Under the GPU Partition section, select the ND96isr_MI300X_v5
VM size and specify the maximum number of nodes to deploy. In this tutorial, we are using 2 nodes. For the Image Name field, select Custom image
and enter microsoft-dsvm:ubuntu-hpc:2204-rocm:22.04.2025030701
.
Note
Ensure the VM size contains an r
in its name (ND96isr_MI300X_v5
) for RDMA support.
Tip
To obtain the uniform resource name (URN) for the VM image, use the command az vm image list --publisher microsoft-dsvm --sku 2204-rocm --all --output table
.
Step 6: Open OnDemand#
Skip this step as the tutorial does not cover Open OnDemand configuration.
Step 7: Advanced#
Skip this step as the tutorial does not cover advanced settings.
Step 9: Review + create#
Review the summary of your configuration to ensure all settings are correct. Select View outputs payload at the bottom of the screen. Copy the JSON-formatted text displayed on the right-hand side and save it locally as parameters.json
.
Create variables#
To simplify repeated commands and reduce errors, create shell variables for common values you will use throughout the deployment process.

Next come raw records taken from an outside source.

O 2.62 2.904 16.462
N 1.952 3.911 16.56
O 4.366 6.855 16.572
N 3.464 7.606 16.885
O 0.766 0.877 17.012
O 0.903 3.821 17.396
N 0.001 1.282 17.719
O 5.214 3.619 17.722
Au 0.004 5.581 17.76
O 2.833 7.602 17.925
O 7.1 7.344 18.152
O 7.2 1.682 18.409
N 4.507 3.584 18.714
O 3.583 4.332 18.973
N 6.113 7.26 19.052
O 5.547 8.311 19.298
O 1.855 1.901 19.402
O 0.921 5.637 19.53
O 4.808 2.594 19.569
O 5.858 6.178 19.551
O 7.749 3.818 20.022
N 1.95 0.91 20.11
O 1.229 8.584 20.073
N 0.668 4.572 20.331
O 3.226 6.608 20.544
O 2.937 0.863 21.017
Au 3.857 2.647 21.343
O 1.39 4.504 21.301
N 4.013 6.965 21.254
O 4.723 4.412 21.719
O 4.758 7.34 22.002
N 5.953 4.275 22.331
O 6.527 5.329 22.49
O 6.315 3.166 22.631
O 3.014 2.709 23.145
O 4.185 0.859 23.499
N 3.396 1.672 23.953
O 2.895 1.69 25.042

A (11-1) slab (4 Au, 20 N and 56 O atoms), relaxed in r2SCAN+rVV10 with the first 28 atoms held:
80
Lattice="8.6513 0 0 2.796 10.6442 0 0 0 26.5662" pbc="T T F"
O 8.556 5.846 11.388
O 2.88 6.53 11.436
O 1.639 3.549 11.489
O 4.589 3.863 11.681
O 1.085 0.46 12.132
N 7.539 6.14 12.225
O 6.632 1.874 12.39
O 7.479 7.317 12.527
O 6.809 5.247 12.604
O 5.629 9.823 12.575
N 1.569 3.309 12.812
N 4.611 10.617 12.971
O 10.654 9.078 13.17
O 2.58 2.858 13.307
O 8.604 9.786 13.26
O 9.181 3.566 13.396
N 6.573 2.027 13.595
N 9.615 9.335 13.755
O 5.555 2.82 13.992
O 3.705 5.327 14.039
O 4.375 7.397 13.963
O 1.756 0.125 14.176
N 3.645 6.503 14.341
O 7.303 1.54 14.435
O 6.595 8.781 14.885
O 8.304 6.113 15.13
O 9.545 9.094 15.077
O 2.628 6.797 15.178
O 6.519 7.698 7.152
O 5.774 4.884 7.945
O 7.934 4.601 7.955
N 6.521 7.963 8.321
N 6.84 4.638 8.459
O 5.51 8.794 8.709
O 1.64 2.612 8.829
O 0.907 0.566 8.949
N 0.859 1.758 9.186
O 7.303 7.576 9.18
O 3.785 4.159 9.616
O 5.48 1.478 9.776
O 6.738 4.369 9.81
O 8.434 2.123 9.925
N 4.499 0.928 10.229
O 7.353 10.223 10.241
N 4.189 4.007 10.648
Au 5.586 9.324 10.628
O 3.501 1.47 10.668
Au 8.501 3.981 10.653
O 9.499 8.336 10.673
O 4.95 6.547 10.783
N 9.883 9.387 10.754
O 10.254 10.442 10.759
O 3.812 8.426 10.972
N 3.898 7.089 11.071
N 7.286 5.554 15.495
O 7.372 4.217 15.595
O 0.93 2.202 15.807
N 1.301 3.257 15.812
O 6.234 6.097 15.783
O 4.887 0.53 15.898
Au 5.598 3.319 15.938
O 1.685 4.307 15.893
N 6.995 8.636 15.918
Au 2.683 8.663 15.913
N 3.889 1.072 16.338
O 3.831 2.421 16.325
O 11.401 10.521 16.642
O 2.908 0.521 16.791
O 4.446 8.274 16.756
O 7.399 8.485 16.95
N 7.529 0.242 17.381
O 3.881 5.067 17.386
O 7.481 1.433 17.617
O 9.544 10.031 17.738
O 5.674 3.85 17.858
N 4.344 8.006 18.108
N 4.663 4.681 18.245
O 5.41 7.76 18.621
O 3.25 8.043 18.611
O 4.665 4.946 19.414

A (102) slab (8 Au, 40 N and 112 O atoms), relaxed in r2SCAN+rVV10:
160
Lattice="7.9827 0 0 0 21.1247 0 0 0 28.3246" pbc="T T F"
O 2.417 8.624 6.995
O 1.759 18.802 7.008
N 1.834 8.427 8.041
O 2.87 11.416 7.98
O 0.951 7.452 8.058
N 2.229 18.673 8.106
O 7.613 4.874 8.151
O 3.241 17.731 8.152
N 3.607 10.678 8.401
O 4.686 15.157 8.38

Define the following variables:
location=<your-region>
resource_group=<your-resource-group>
ssh_key=<ssh_key_file>
cyclecloud_name=ccw
username=hpcadmin
Replace the placeholder values <your-region>
, <your-resource-group>
, and <ssh_key_file>
with your actual values. Keep the default values for cyclecloud_name
and username
unless you have specific requirements.
Note
The <ssh-key-file>
should point to the private SSH key file on your local machine, for example, ~/.ssh/id_rsa
on Linux/macOS or C:\Users\<your-username>\.ssh\id_rsa
on Windows.
Validate solution files#
Before deploying resources, validate the main template mainTemplate.bicep
and parameters file parameters.json
to ensure there are no syntax errors or misconfigurations. Ensure you are positioned in the directory containing the mainTemplate.bicep
and parameters.json
files when you run the command, or adjust the paths accordingly.
Run the following command to validate the files:
az deployment sub validate \
--location $location \
--template-file mainTemplate.bicep \
--parameters parameters.json \
--verbose > validation_output.json
Open the validation_output.json
file and look for "provisioningState": "Succeeded"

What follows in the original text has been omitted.